> _To do_
Transcribe exactly the lines that fall between the one holding "Calculations on BeO" and the one holding "Calculations on Ni2RhSb", inclusive, from the entries below.

> _Data to use_
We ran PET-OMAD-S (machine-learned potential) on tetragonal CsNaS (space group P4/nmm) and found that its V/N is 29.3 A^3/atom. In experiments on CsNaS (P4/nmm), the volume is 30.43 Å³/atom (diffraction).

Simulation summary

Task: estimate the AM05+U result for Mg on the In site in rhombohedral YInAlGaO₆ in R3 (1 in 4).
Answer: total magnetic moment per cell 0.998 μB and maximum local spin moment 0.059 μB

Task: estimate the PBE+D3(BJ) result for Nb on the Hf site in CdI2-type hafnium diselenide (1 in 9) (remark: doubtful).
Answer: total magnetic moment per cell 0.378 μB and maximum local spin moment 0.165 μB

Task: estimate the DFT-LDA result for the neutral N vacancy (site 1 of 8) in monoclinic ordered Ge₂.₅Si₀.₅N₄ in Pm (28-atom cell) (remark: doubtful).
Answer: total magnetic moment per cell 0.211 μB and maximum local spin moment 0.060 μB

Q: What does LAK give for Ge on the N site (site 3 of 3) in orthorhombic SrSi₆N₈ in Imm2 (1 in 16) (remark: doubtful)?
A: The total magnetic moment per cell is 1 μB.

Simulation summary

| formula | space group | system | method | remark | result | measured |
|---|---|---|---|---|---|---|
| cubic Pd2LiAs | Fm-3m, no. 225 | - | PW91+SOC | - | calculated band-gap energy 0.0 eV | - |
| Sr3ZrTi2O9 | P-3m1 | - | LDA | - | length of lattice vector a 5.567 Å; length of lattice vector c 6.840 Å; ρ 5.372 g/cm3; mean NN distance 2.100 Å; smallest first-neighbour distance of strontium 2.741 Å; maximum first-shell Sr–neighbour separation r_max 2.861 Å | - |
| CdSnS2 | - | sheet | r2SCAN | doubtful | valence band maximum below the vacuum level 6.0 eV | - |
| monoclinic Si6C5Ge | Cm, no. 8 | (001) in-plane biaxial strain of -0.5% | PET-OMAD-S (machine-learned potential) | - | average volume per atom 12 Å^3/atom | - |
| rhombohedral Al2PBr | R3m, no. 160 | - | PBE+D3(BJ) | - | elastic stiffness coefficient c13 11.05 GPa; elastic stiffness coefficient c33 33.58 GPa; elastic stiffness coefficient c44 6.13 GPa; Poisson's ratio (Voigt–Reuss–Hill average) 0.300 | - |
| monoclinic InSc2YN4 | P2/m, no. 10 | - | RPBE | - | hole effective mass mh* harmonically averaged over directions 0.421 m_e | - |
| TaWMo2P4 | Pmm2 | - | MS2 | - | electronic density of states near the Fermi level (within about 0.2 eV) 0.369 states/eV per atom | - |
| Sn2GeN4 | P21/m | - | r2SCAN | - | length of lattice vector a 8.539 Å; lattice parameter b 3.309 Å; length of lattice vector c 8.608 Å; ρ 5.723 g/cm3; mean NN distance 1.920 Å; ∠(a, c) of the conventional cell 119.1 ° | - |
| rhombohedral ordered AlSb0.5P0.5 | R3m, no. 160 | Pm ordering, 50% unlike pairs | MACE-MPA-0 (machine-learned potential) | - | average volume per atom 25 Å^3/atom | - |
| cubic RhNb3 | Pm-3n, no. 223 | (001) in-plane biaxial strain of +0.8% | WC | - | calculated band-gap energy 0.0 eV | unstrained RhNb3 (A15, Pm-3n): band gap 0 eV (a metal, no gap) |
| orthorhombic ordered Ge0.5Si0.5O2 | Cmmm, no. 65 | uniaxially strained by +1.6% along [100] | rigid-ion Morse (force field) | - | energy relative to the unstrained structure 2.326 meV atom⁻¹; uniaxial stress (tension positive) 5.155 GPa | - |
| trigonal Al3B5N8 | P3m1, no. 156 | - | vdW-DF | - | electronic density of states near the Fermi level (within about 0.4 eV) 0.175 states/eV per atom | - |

--

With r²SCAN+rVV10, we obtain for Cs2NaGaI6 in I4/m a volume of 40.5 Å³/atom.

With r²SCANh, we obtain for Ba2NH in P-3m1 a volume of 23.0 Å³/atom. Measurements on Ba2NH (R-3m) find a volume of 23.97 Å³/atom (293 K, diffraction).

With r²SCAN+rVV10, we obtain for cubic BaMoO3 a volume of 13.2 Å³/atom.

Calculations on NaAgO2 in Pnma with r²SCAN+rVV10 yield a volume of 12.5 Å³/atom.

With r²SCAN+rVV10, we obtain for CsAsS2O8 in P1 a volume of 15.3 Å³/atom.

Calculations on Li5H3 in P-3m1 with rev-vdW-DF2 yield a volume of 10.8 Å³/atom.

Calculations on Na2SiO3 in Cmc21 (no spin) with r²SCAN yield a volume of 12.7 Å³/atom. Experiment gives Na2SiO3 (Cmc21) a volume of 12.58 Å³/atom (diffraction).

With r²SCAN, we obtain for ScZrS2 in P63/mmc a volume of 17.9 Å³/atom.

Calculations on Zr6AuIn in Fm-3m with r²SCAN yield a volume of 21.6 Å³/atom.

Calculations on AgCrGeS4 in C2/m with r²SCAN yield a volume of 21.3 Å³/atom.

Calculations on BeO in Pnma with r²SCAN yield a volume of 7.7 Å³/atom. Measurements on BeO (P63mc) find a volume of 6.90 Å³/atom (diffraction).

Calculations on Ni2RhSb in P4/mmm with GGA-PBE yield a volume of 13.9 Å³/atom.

> _Task output_
Calculations on BeO in Pnma with r²SCAN yield a volume of 7.7 Å³/atom. Measurements on BeO (P63mc) find a volume of 6.90 Å³/atom (diffraction).

Calculations on Ni2RhSb in P4/mmm with GGA-PBE yield a volume of 13.9 Å³/atom.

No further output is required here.